> **WHAT YOU NEED TO DO**
The whole of the data must be transcribed exactly.

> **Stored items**
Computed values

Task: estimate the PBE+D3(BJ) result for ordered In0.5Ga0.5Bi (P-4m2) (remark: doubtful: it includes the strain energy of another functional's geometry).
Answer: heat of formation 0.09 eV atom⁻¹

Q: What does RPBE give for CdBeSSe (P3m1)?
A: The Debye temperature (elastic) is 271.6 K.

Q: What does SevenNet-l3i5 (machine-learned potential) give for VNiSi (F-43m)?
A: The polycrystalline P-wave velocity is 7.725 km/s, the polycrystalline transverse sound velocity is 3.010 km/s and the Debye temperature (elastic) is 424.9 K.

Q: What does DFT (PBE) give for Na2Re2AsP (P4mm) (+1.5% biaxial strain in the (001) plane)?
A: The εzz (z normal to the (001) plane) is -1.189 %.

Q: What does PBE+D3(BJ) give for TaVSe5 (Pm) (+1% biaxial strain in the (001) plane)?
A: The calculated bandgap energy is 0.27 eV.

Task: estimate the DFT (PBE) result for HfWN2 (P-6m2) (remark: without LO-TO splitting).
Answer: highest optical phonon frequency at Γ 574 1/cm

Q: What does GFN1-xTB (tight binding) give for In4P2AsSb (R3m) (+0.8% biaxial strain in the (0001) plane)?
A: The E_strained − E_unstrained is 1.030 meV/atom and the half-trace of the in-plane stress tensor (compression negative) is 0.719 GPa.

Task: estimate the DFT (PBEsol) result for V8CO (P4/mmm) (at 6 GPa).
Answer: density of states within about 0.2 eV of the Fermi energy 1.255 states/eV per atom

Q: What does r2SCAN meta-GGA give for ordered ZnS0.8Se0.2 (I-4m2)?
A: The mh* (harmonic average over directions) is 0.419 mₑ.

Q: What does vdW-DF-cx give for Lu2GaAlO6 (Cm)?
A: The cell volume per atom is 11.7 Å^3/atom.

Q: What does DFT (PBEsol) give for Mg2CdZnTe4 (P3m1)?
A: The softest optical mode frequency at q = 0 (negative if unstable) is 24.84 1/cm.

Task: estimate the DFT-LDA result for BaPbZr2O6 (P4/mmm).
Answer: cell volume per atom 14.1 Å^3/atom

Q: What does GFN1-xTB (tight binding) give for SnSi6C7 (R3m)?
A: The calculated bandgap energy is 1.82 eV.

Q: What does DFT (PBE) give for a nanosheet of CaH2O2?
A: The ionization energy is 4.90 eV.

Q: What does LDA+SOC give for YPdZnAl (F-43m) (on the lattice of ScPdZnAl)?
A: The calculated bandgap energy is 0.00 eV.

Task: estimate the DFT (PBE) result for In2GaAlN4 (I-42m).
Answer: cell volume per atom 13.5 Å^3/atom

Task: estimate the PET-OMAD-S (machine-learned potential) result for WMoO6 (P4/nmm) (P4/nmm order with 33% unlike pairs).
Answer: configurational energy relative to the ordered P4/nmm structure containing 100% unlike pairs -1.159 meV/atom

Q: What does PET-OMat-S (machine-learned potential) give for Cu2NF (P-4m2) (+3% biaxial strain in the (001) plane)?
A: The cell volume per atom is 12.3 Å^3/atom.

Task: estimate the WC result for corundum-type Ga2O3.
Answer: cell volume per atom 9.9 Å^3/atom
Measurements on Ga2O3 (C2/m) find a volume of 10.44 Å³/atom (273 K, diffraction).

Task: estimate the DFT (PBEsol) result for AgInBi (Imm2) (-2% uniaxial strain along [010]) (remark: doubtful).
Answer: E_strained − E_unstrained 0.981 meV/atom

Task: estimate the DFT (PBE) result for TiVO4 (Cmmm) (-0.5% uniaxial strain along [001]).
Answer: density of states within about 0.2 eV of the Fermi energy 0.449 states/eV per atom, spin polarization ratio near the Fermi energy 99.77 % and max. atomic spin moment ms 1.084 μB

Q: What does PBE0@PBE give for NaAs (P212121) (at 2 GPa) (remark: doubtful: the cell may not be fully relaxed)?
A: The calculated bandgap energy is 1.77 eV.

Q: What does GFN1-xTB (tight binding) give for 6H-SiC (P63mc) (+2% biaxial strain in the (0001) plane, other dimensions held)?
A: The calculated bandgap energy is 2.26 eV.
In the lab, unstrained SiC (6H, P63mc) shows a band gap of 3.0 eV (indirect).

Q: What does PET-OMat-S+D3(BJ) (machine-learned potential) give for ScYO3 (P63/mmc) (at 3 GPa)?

> **SOLUTION TO THIS PROBLEM**
Computed values

Task: estimate the PBE+D3(BJ) result for ordered In0.5Ga0.5Bi (P-4m2) (remark: doubtful: it includes the strain energy of another functional's geometry).
Answer: heat of formation 0.09 eV atom⁻¹

Q: What does RPBE give for CdBeSSe (P3m1)?
A: The Debye temperature (elastic) is 271.6 K.

Q: What does SevenNet-l3i5 (machine-learned potential) give for VNiSi (F-43m)?
A: The polycrystalline P-wave velocity is 7.725 km/s, the polycrystalline transverse sound velocity is 3.010 km/s and the Debye temperature (elastic) is 424.9 K.

Q: What does DFT (PBE) give for Na2Re2AsP (P4mm) (+1.5% biaxial strain in the (001) plane)?
A: The εzz (z normal to the (001) plane) is -1.189 %.

Q: What does PBE+D3(BJ) give for TaVSe5 (Pm) (+1% biaxial strain in the (001) plane)?
A: The calculated bandgap energy is 0.27 eV.

Task: estimate the DFT (PBE) result for HfWN2 (P-6m2) (remark: without LO-TO splitting).
Answer: highest optical phonon frequency at Γ 574 1/cm

Q: What does GFN1-xTB (tight binding) give for In4P2AsSb (R3m) (+0.8% biaxial strain in the (0001) plane)?
A: The E_strained − E_unstrained is 1.030 meV/atom and the half-trace of the in-plane stress tensor (compression negative) is 0.719 GPa.

Task: estimate the DFT (PBEsol) result for V8CO (P4/mmm) (at 6 GPa).
Answer: density of states within about 0.2 eV of the Fermi energy 1.255 states/eV per atom

Q: What does r2SCAN meta-GGA give for ordered ZnS0.8Se0.2 (I-4m2)?
A: The mh* (harmonic average over directions) is 0.419 mₑ.

Q: What does vdW-DF-cx give for Lu2GaAlO6 (Cm)?
A: The cell volume per atom is 11.7 Å^3/atom.

Q: What does DFT (PBEsol) give for Mg2CdZnTe4 (P3m1)?
A: The softest optical mode frequency at q = 0 (negative if unstable) is 24.84 1/cm.

Task: estimate the DFT-LDA result for BaPbZr2O6 (P4/mmm).
Answer: cell volume per atom 14.1 Å^3/atom

Q: What does GFN1-xTB (tight binding) give for SnSi6C7 (R3m)?
A: The calculated bandgap energy is 1.82 eV.

Q: What does DFT (PBE) give for a nanosheet of CaH2O2?
A: The ionization energy is 4.90 eV.

Q: What does LDA+SOC give for YPdZnAl (F-43m) (on the lattice of ScPdZnAl)?
A: The calculated bandgap energy is 0.00 eV.

Task: estimate the DFT (PBE) result for In2GaAlN4 (I-42m).
Answer: cell volume per atom 13.5 Å^3/atom

Task: estimate the PET-OMAD-S (machine-learned potential) result for WMoO6 (P4/nmm) (P4/nmm order with 33% unlike pairs).
Answer: configurational energy relative to the ordered P4/nmm structure containing 100% unlike pairs -1.159 meV/atom

Q: What does PET-OMat-S (machine-learned potential) give for Cu2NF (P-4m2) (+3% biaxial strain in the (001) plane)?
A: The cell volume per atom is 12.3 Å^3/atom.

Task: estimate the WC result for corundum-type Ga2O3.
Answer: cell volume per atom 9.9 Å^3/atom
Measurements on Ga2O3 (C2/m) find a volume of 10.44 Å³/atom (273 K, diffraction).

Task: estimate the DFT (PBEsol) result for AgInBi (Imm2) (-2% uniaxial strain along [010]) (remark: doubtful).
Answer: E_strained − E_unstrained 0.981 meV/atom

Task: estimate the DFT (PBE) result for TiVO4 (Cmmm) (-0.5% uniaxial strain along [001]).
Answer: density of states within about 0.2 eV of the Fermi energy 0.449 states/eV per atom, spin polarization ratio near the Fermi energy 99.77 % and max. atomic spin moment ms 1.084 μB

Q: What does PBE0@PBE give for NaAs (P212121) (at 2 GPa) (remark: doubtful: the cell may not be fully relaxed)?
A: The calculated bandgap energy is 1.77 eV.

Q: What does GFN1-xTB (tight binding) give for 6H-SiC (P63mc) (+2% biaxial strain in the (0001) plane, other dimensions held)?
A: The calculated bandgap energy is 2.26 eV.
In the lab, unstrained SiC (6H, P63mc) shows a band gap of 3.0 eV (indirect).

Q: What does PET-OMat-S+D3(BJ) (machine-learned potential) give for ScYO3 (P63/mmc) (at 3 GPa)?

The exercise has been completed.